For a long time, US sanctions targeted countries that Washington branded as ‘rogue states’. In a number of cases, the UN Security Council supported these restrictions, particularly when it was necessary to stop the proliferation of nuclear missile technologies or nuclear weapons.

But Washington’s unilateral restrictions and extraterritorial sanctions are increasingly affecting major players. China is becoming the main target in Asia. Until recently, the problem amounted to episodic fines and secondary sanctions against individuals and select companies. Their overall number was not high, and the US actions were not causing political problems. Today, however, the situation is changing. Containing China has become an agenda in its own right for the United States, increasing the risk of sanctions and China’s retaliation.

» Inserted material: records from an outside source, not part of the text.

O 6.496 3.733 -9.198
O 1.431 6.387 -9.203
O 8.684 8.818 -9.194
O 4.19 8.633 -8.904
O 9.183 1.435 -8.817
O 0.961 3.642 -8.82
O 6.065 6.481 -8.801
O 1.286 9.146 -8.779
O 6.439 0.965 -8.735
O 3.731 4.14 -8.734
O 8.824 6.048 -8.733
In 5.045 2.508 -7.962
In 0.023 7.643 -7.98
In 7.959 -0.001 -7.62
In 2.185 5.078 -7.621
In 7.274 5.077 -7.62
Na 2.894 10.153 -7.62
In 0.023 2.511 -7.26
In 5.044 7.647 -7.279
O 1.289 1.009 -6.461
O 8.825 4.107 -6.506
O 3.731 6.016 -6.506
O 6.439 9.191 -6.504
O 6.066 3.675 -6.439
O 0.962 6.512 -6.42
O 9.183 8.72 -6.423
O 4.194 1.527 -6.332
O 8.686 1.337 -6.046
O 1.432 3.768 -6.038
O 6.497 6.422 -6.043
O 3.735 8.746 -5.96
In 0.017 0.008 -5.108
In 5.05 0.009 -5.112
In 2.548 2.159 -5.131
In 7.6 2.88 -5.089
In 0.003 5.082 -5.084
In 5.064 5.063 -5.095
In 2.556 7.288 -5.085
In 7.604 7.973 -5.087
O 6.501 1.341 -4.1
O 3.637 3.729 -4.109
O 8.725 6.422 -4.113
O 1.41 8.811 -4.111
O 0.961 1.43 -3.72
O 9.179 3.657 -3.737
O 6.413 4.109 -3.656
O 1.341 6.05 -3.656
O 4.12 6.479 -3.727
O 6.051 8.735 -3.733
O 8.815 9.198 -3.666
O 3.727 0.966 -3.631
In 5.06 2.526 -2.888
In 10.153 7.625 -2.892
In 2.182 -0.001 -2.541
In 7.266 -0.001 -2.541
In 2.884 5.078 -2.541
In 7.953 5.078 -2.542
In 10.152 2.53 -2.192
In 5.06 7.631 -2.194
O 3.727 9.19 -1.451
O 8.815 0.957 -1.417
O 4.119 3.678 -1.356
O 1.34 4.105 -1.427
O 6.413 6.047 -1.427
O 0.961 8.725 -1.363
O 6.051 1.42 -1.35
O 9.179 6.498 -1.347
O 1.41 1.344 -0.972
O 8.725 3.734 -0.971
O 3.638 6.426 -0.974
O 6.501 8.813 -0.982

A periodic cell (In31NaO48), relaxed in r2SCAN:
80
Lattice="0 0 -10.1568 0 10.1568 0 10.1568 0 0" pbc="T T T"
In 10.129 0.073 -10.141
In 5.101 5.079 -10.149
In 7.619 7.285 -10.14
In 5.055 10.151 -10.139
O 3.724 1.41 -9.289
O 6.493 3.737 -9.185
O 8.779 8.817 -9.184
O 1.403 6.573 -9.145
O 9.113 1.476 -8.857
O 4.103 8.635 -8.908
O 0.972 3.704 -8.837
O 6.062 6.507 -8.803
O 6.416 0.961 -8.728
O 3.726 4.153 -8.744
O 8.822 6.042 -8.726
O 1.039 9.651 -8.184
In 5.034 2.519 -7.96
In 10.104 7.606 -7.882
Na 3.113 0.001 -7.62
In 7.944 0 -7.618
In 2.197 5.079 -7.618
In 7.262 5.078 -7.618
In 10.103 2.551 -7.354
In 5.032 7.638 -7.277
O 1.039 0.509 -7.05
O 8.822 4.115 -6.51
O 3.727 6.003 -6.493
O 6.416 9.194 -6.508
O 6.062 3.65 -6.433
O 0.972 6.452 -6.399
O 9.112 8.681 -6.38
O 4.106 1.524 -6.328
O 8.779 1.339 -6.051
O 1.404 3.583 -6.091
O 6.493 6.418 -6.051
O 3.725 8.745 -5.946
In 5.055 0.004 -5.098
In 7.619 2.87 -5.097
In 0.009 5.049 -5.073
In 5.1 5.076 -5.088
In 2.573 7.271 -5.059
In 7.577 7.939 -5.051
In 10.128 10.084 -5.094
In 2.642 2.233 -5.037
O 6.518 1.335 -4.123
O 3.68 3.769 -4.091
O 8.746 6.409 -4.098
O 1.411 8.803 -4.059
O 0.999 1.405 -3.878
O 9.205 3.636 -3.751
O 6.448 4.109 -3.662
O 1.352 6.037 -3.651
O 4.143 6.486 -3.723
O 6.061 8.745 -3.727
O 3.756 0.989 -3.602
O 8.826 9.166 -3.621
In 5.118 2.546 -2.875
In 0.014 7.615 -2.848
In 2.212 0 -2.54
In 7.272 -0.001 -2.54
In 2.908 5.078 -2.541
In 7.976 5.078 -2.54
In 0.013 2.54 -2.232
In 5.118 7.61 -2.205
O 8.826 0.989 -1.459
O 3.756 9.167 -1.478
O 6.062 1.411 -1.353
O 4.142 3.671 -1.357
O 1.353 4.118 -1.429
O 6.448 6.048 -1.418
O 9.205 6.521 -1.328
O 0.999 8.752 -1.201
O 1.412 1.352 -1.019
O 8.748 3.748 -0.983
O 3.681 6.386 -0.99
O 6.518 8.82 -0.956
In 7.578 2.218 -0.03
In 2.574 2.885 -0.02
In 0.009 5.107 -0.007
In 2.641 7.922 -0.043

A periodic cell (In31NaO48, charge +2, atomic moments summing to 1.7 μB), relaxed in r2SCAN:
80
Lattice="0 0 -10.1568 0 10.1568 0 10.1568 0 0" pbc="T T T"
In 7.628 7.287 -10.149
O 3.751 1.427 -9.3
O 6.486 3.74 -9.177
O 8.851 8.814 -9.156
O 1.387 6.601 -9.12
O 9.14 1.468 -8.882
O 0.968 3.74 -8.856
O 4.098 8.632 -8.924
O 6.041 6.516 -8.811
O 6.421 0.963 -8.718
O 3.725 4.127 -8.73
O 8.784 6.021 -8.738
O 1.016 9.694 -8.12
In 5.044 2.522 -7.946
In 10.043 7.502 -7.839
Na 3.199 -0.001 -7.62
In 7.959 0 -7.619
In 2.201 5.079 -7.618
In 7.226 5.079 -7.616
In 10.043 2.655 -7.397
In 5.044 7.635 -7.288
O 1.019 0.46 -7.118
O 8.786 4.136 -6.499
O 3.727 6.032 -6.507
O 6.421 9.193 -6.519
O 6.041 3.641 -6.423
O 0.969 6.416 -6.381
O 9.138 8.689 -6.354
O 4.094 1.521 -6.314
O 8.853 1.342 -6.081
O 1.388 3.555 -6.117
O 6.486 6.416 -6.058
O 3.748 8.733 -5.937
In 5.078 0.008 -5.079
In 7.627 2.868 -5.089
In 5.095 5.088 -5.07
In 2.628 2.262 -5.008
In 0.01 5.036 -5.047
In 2.561 7.263 -5.041
In 7.581 7.922 -5.042
In 10.078 10.092 -4.993
O 6.542 1.327 -4.138
O 3.676 3.789 -4.091
O 8.74 6.397 -4.093
O 1.416 8.808 -4.063
O 1.008 1.402 -3.871
O 9.204 3.626 -3.757
O 6.444 4.1 -3.665
O 4.138 6.499 -3.729
O 6.067 8.742 -3.728
O 3.773 0.997 -3.606
O 1.354 6.037 -3.643
O 8.819 9.142 -3.579
In 5.121 2.553 -2.873
In 0.022 7.598 -2.846
In 2.241 0.001 -2.54
In 2.914 5.077 -2.54
In 7.962 5.078 -2.54
In 7.262 10.156 -2.54
In 0.02 2.558 -2.235
In 5.12 7.604 -2.207
O 8.817 1.014 -1.5
O 3.772 9.16 -1.472
O 6.069 1.412 -1.353
O 4.137 3.657 -1.351
O 1.354 4.116 -1.435
O 6.445 6.057 -1.414
O 9.206 6.529 -1.324
O 1.008 8.754 -1.209
O 1.414 1.348 -1.018
O 8.738 3.761 -0.985
O 3.677 6.368 -0.99
O 6.539 8.829 -0.939
In 10.078 0.064 -0.087
In 2.628 7.894 -0.072
In 7.582 2.233 -0.037
In 2.561 2.891 -0.038
In 0.01 5.119 -0.032
In 5.094 5.068 -0.01
In 5.076 10.152 0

Chinese leaders are wielding a wide range of levers. An escalation of sanctions is fraught with grave damage to US–China relations.

Nevertheless, a confrontational scenario is not yet preordained. The United States may preserve its leadership, at least in the medium term, possessing as it does great potential for using economic restrictions to achieve political goals.

However, the abuse of sanctions and unilateral moves, like the withdrawal from the JCPOA, will erode support for the US even from its allies. The financial sovereignty rhetoric may be converted into specific strategies. China has greater capability than anyone else for implementing them. It is quite likely that an awareness of the need for a coalition game and multilateral diplomacy will prevail in Washington. The point of no return has not been passed yet.